As for the high-rise site, Fargo Housing & Redevelopment Authority Director Jill Elliott said they are hoping to demolish the 247-unit high-rise and possibly rebuild there with a 110-unit affordable housing structure.

That would be another new structure along the riverfront, with Elliott noting that it will offer some "beautiful views of the river."

Nearby are projects that are already completed or under way.

EPIC Companies has completed a residential and commercial structure called Gateway North at 310 Main Avenue that is home to the popular and relocated Fryin Pan restaurant in 13,000 square feet of commercial and retail space on the first floor with housing on the top floors offering 52 studio and one- and two-bedroom apartments.

Construction is underway on The Arch, the second phase of EPIC’s efforts at the former Gateway Center strip mall. The seven-story building will have about 60 condominiums and 20,000 square feet of commercial space. It is expected to be finished in late 2022 or early 2023.

Also in the plans is an expanded city plaza in front of the City Library and City Hall and a potential Performing Arts Center.

The City Plaza will begin to develop more as plans are in the works and funding has been obtained for a pedestrian and bicycle bridge crossing over Second Street and the flood wall just south of City Hall. It will offer residents more access to the riverfront and a possible connection to the Hjemkomst Center on the Moorhead side of the river.

The City has received a $2.4 million in federal transportation funds, with a local match required of at least $600,000, for the bridge.
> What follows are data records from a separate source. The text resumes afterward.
{"compound": "ZrCoH2", "space_group": "Cmmm", "method": "PET-OMat-S (machine-learned potential)", "bulk modulus [GPa]": 153}
{"compound": "Si5Sn7", "space_group": "C2, monoclinic", "method": "DFT (PBE)", "calculated min. direct gap [eV]": 0.268}
{"compound": "monoclinic AlGaO3", "system": "+3.6% (010) biaxial strain", "method": "DFT (PBE)", "longest Al bond length in the first coordination shell [Å]": 1.865, "ε⊥ (normal to the (010) plane) [%]": -1.626}
{"compound": "AsLi2Na", "space_group": "Fm-3m, cubic", "method": "DFT-LDA", "lowest q = 0 optical phonon frequency ν_opt (minus sign if imaginary) [1/cm]": 161.3, "mean high-frequency relative permittivity": 7.755, "n∞ (orientational average)": 2.785, "linear birefringence (e-ray index minus o-ray index)": 0.000}
{"compound": "FeNi", "space_group": "Pmmm, orthorhombic", "method": "DFT (PBEsol)", "calculated E_gap [eV]": 0.0}
{"compound": "As2CdSrZn", "space_group": "P3m1, trigonal", "system": "+3% biaxial strain parallel to (0001), zero out-of-plane strain", "method": "r2SCAN+D4", "lowest q = 0 optical phonon frequency ν_opt (minus sign if imaginary) [1/cm]": 60.60}
{"compound": "B2 cobalt aluminide", "space_group": "Pm-3m, cubic", "system": "+0.5% (110) biaxial strain", "method": "EAM (force field)", "energy difference ΔE with respect to the unstrained lattice [meV/atom]": 0.588, "mean in-plane stress σ∥ (positive = tensile) [GPa]": 1.704}
{"compound": "WMoSe2Te2", "space_group": "P3m1", "method": "DFT-LDA", "harmonic mean of the directional hole effective masses [m0]": 1.039}
{"compound": "barium indium niobate (Ba2InNbO6)", "space_group": "P4/mmm, tetragonal", "method": "revPBE", "remark": "doubtful", "CBM effective mass [m0]": 0.46}
{"compound": "Nb7Co6", "space_group": "R-3m", "system": "+1.5% biaxial strain in the (0001) plane", "method": "PET-OMat-S (machine-learned potential)", "average volume per atom [Å³ per atom]": 15}
{"compound": "Ga2AsSb", "space_group": "R3m", "system": "on the lattice of In2AsSb", "method": "DFT (PBE)", "remark": "doubtful", "density of states N(E) averaged over approximately EF ± 0.2 eV [states/eV per atom]": 0.093}
{"compound": "Mg3S2Se2Zn", "space_group": "I4/mmm, tetragonal", "system": "uniaxial [100] strain of +0.75%", "method": "DFT (PBE)", "remark": "doubtful: the gap is so narrow that the bands may be inverted", "harmonic mean of the directional hole effective masses [m0]": 0.412}
{"compound": "FeMnNi6", "space_group": "Cmmm, orthorhombic", "method": "SevenNet-0 (machine-learned potential)", "average volume per atom [Å³ per atom]": 11}
{"compound": "HfO4Sn", "space_group": "R-3m, rhombohedral", "method": "DFT (PBEsol)", "harmonic mean of the directional hole effective masses [m0]": 1.107}
{"compound": "w-boron arsenide", "system": "-2% (0001) biaxial strain", "expt.": "unstrained BAs (F-43m): smallest direct gap = 4.12 eV (298 K, ellipsometry)", "method": "HSE06@PBE", "calculated min. direct gap [eV]": 3.396}
{"compound": "CoNiSi2", "space_group": "P2_1, monoclinic", "method": "DFT-LDA", "E_f [eV per atom]": -0.7}
{"compound": "AlCo2LiO4", "space_group": "C2/m, monoclinic", "method": "rigid-ion Morse (force field)", "average volume per atom [Å³ per atom]": 9}
{"compound": "N2TiZr", "space_group": "R-3m, rhombohedral", "system": "lattice fixed to that of ZrMoN2", "method": "r2SCAN meta-GGA", "density of states N(E) averaged over approximately EF ± 0.2 eV [states/eV per atom]": 0.403, "⟨vF⟩ [10⁵ m/s]": 6.476}
{"compound": "Cd2SSe", "space_group": "P-4m2", "method": "DFT (PBEsol)", "calculated min. direct gap [eV]": 0.615}
{"compound": "CoFe", "space_group": "Cmmm, orthorhombic", "system": "uniaxial [001] strain of -0.5%", "expt.": "unstrained CoFe (ordered CsCl type, Pm-3m): ordered moment = 3.05 μB (for Fe, approximate)", "method": "DFT (PBE)", "density of states N(E) averaged over approximately EF ± 0.2 eV [states/eV per atom]": 0.861, "⟨vF⟩ [10⁵ m/s]": 3.601, "DOS spin polarization near EF [%]": -61.50, "largest single-site spin moment (m_max) [μ_B]": 2.531}
{"compound": "CaF2-type cobalt disilicide", "system": "-1% (001) biaxial strain", "method": "DFT-LDA", "lowest q = 0 optical phonon frequency ν_opt (minus sign if imaginary) [1/cm]": 336.3}
{"compound": "BaInSi2Ti", "space_group": "Cmmm, orthorhombic", "method": "PET-OMat-S (machine-learned potential)", "average volume per atom [Å³ per atom]": 24}
{"compound": "Co2Fe2MnNi7", "space_group": "Amm2, orthorhombic", "system": "-2.4% (001) biaxial strain", "method": "MEAM (force field)", "energy difference ΔE with respect to the unstrained lattice [meV/atom]": 14.22, "mean in-plane stress σ∥ (positive = tensile) [GPa]": -8.573}
{"compound": "MgZn3O4", "space_group": "Cm", "system": "+1.2% biaxial strain in the (100) plane", "method": "MACE-MPA-0 (machine-learned potential)", "energy difference ΔE with respect to the unstrained lattice [meV/atom]": 2.243, "mean in-plane stress σ∥ (positive = tensile) [GPa]": 2.379}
| formula | space group | method | remark | result | experimental value |
|---|---|---|---|---|---|
| KFeSe2 | I-4m2 | r2SCAN | - | maximum on-site magnetic moment 3.47 Bohr magnetons; net magnetization 0.00 T; ferromagnetic stabilization energy relative to the lowest competing magnetic order -418 meV per magnetic atom | KFeSe2 (C2/c): ordered moment 3 μB (for Fe, moment perpendicular to chain) |
| Na2BeFeF6 | Immm | r2SCAN+U | - | maximum on-site magnetic moment 3.46 Bohr magnetons; net magnetization 0.00 T; ferromagnetic stabilization energy relative to the lowest competing magnetic order -1 meV per magnetic atom | - |
| Ag3O4 | P2_1/c | r2SCAN | the magnetic order is undecided | maximum on-site magnetic moment 0.12 Bohr magnetons; net magnetization 0.08 T; Fermi-level spin polarization magnitude 19 %; ferromagnetic stabilization energy relative to the lowest competing magnetic order 3 meV per magnetic atom | - |
| Li2MnWO6 | R3 | r2SCAN | the magnetic order is undecided | maximum on-site magnetic moment 2.44 Bohr magnetons; net magnetization 0.35 T; ferromagnetic stabilization energy relative to the lowest competing magnetic order 0.2 meV per magnetic atom | - |
| Zr4C3H | R-3m | r2SCAN | - | maximum on-site magnetic moment 0.10 Bohr magnetons; net magnetization 0.07 T; Fermi-level spin polarization magnitude 48 % | - |
| Yb4Rh7Ge6 | Im-3m | r2SCAN | the magnetic order is undecided | maximum on-site magnetic moment 0.38 Bohr magnetons; net magnetization 0.06 T; Fermi-level spin polarization magnitude 73 %; ferromagnetic stabilization energy relative to the lowest competing magnetic order 1 meV per magnetic atom | - |
| HfTaZn4 | F-43m | r2SCAN | - | maximum on-site magnetic moment 0.66 Bohr magnetons; net magnetization 0.00 T; Fermi-level spin polarization magnitude 0.0 %; ferromagnetic stabilization energy relative to the lowest competing magnetic order -40.1 meV per magnetic atom | - |
| AcCrS3 | R-3c | r2SCAN+rVV10 | - | maximum on-site magnetic moment 2.71 Bohr magnetons; net magnetization 0.00 T; ferromagnetic stabilization energy relative to the lowest competing magnetic order -30 meV per magnetic atom | - |
| Fe4Al | R-3m | r2SCAN | - | maximum on-site magnetic moment 2.63 Bohr magnetons; net magnetization 1.90 T; Fermi-level spin polarization magnitude 40 %; ferromagnetic stabilization energy relative to the lowest competing magnetic order 118 meV per magnetic atom | - |
| ScVB4 | Pmmm | r2SCAN | - | maximum on-site magnetic moment 0.82 Bohr magnetons; net magnetization 0.00 T; Fermi-level spin polarization magnitude 0.0 %; ferromagnetic stabilization energy relative to the lowest competing magnetic order -29 meV per magnetic atom | - |
| Zr4CoP | P4/mcc | r2SCAN | the magnetic order is undecided | maximum on-site magnetic moment 0.28 Bohr magnetons; net magnetization 0.01 T; Fermi-level spin polarization magnitude 1 %; ferromagnetic stabilization energy relative to the lowest competing magnetic order 2 meV per magnetic atom | - |
| Li2CuCoO4 | R-3m | r2SCAN+U | the magnetic order is undecided | maximum on-site magnetic moment 1.02 Bohr magnetons; net magnetization 0.35 T; ferromagnetic stabilization energy relative to the lowest competing magnetic order 0.0 meV per magnetic atom | - |
| Gd3Rh2B2N3 | I4/mmm | r2SCAN | the magnetic order is undecided | maximum on-site magnetic moment 6.91 Bohr magnetons; net magnetization 0.00 T; Fermi-level spin polarization magnitude 0.0 %; ferromagnetic stabilization energy relative to the lowest competing magnetic order -1 meV per magnetic atom | - |
| GdOs4Sb12 | Im-3 | r2SCAN | the magnetic order is undecided | maximum on-site magnetic moment 7.09 Bohr magnetons; net magnetization 0.19 T; Fermi-level spin polarization magnitude 26 % | - |
| NbV2Sn | P4_2/mmc | r2SCAN+rVV10 | - | maximum on-site magnetic moment 1.36 Bohr magnetons; net magnetization 0.00 T; Fermi-level spin polarization magnitude 0.0 %; ferromagnetic stabilization energy relative to the lowest competing magnetic order -43.7 meV per magnetic atom | - |
| CsMnTe2 | I-4m2 | r2SCAN | - | maximum on-site magnetic moment 4.18 Bohr magnetons; net magnetization 0.31 T; Fermi-level spin polarization magnitude 100 %; ferromagnetic stabilization energy relative to the lowest competing magnetic order 26 meV per magnetic atom | - |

Calculated properties

TASK on r2SCAN geometries gives SnO2 (P42/mnm) doped on the Sn site at an atomic ratio Sb/(Sb + Sn) = 2.08% (5.7×10²⁰ cm⁻³) (neutral dopants in a periodic supercell, undoped r2SCAN lattice parameters, without SOC) (remark: not checked against measurements) a band velocity renormalization v/v_undoped at the Fermi surface (corrected for Brillouin-zone folding) of 0.99, a spectral weight retained by the unfolded band at EF of 93 %, a Sb-projected weight of the band at EF of 5.8 % and a pre-doping band weight on the replaced atom at EF of 1.2 %.
HSE06 on r2SCAN geometries predicts that SnO2 (P42/mnm) doped on the O site at an atomic ratio Cl/(Cl + O) = 1.56% (8.6×10²⁰ cm⁻³) (periodic neutral dopants on C2v sites, pristine r2SCAN cell, no SOC) (remark: not checked against measurements; another form is close in energy, and other methods may prefer it) has a band velocity renormalization v/v_undoped at the Fermi surface (corrected for Brillouin-zone folding) of 1.01, a spectral weight retained by the unfolded band at EF of 98 %, a Cl-projected weight of the band at EF of 0.9 % and a pre-doping band weight on the replaced atom at EF of 0.7 %.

Plans developed earlier by a consultant have called for an elaborate structure with views of the riverfront.

The city is accepting proposals until Sept. 29, with a final selection in October, for consultants or a multidisciplinary team to do conceptual designs and the environmental study for the bridge expected to be built in 2023.

The project's aim is to improve and provide more safety for the pedestrian and bicycling network in the center of town and to provide more opportunities for use of the river corridor as well as serving as one of the focal points for the newly developing city plaza.

The Performing Arts Center concept continues to be studied, with the possibility it could be built on the site of the Fargo Civic Arena. Gilmour said the city is in the process of developing a fundraising plan with private donations being key to moving forward.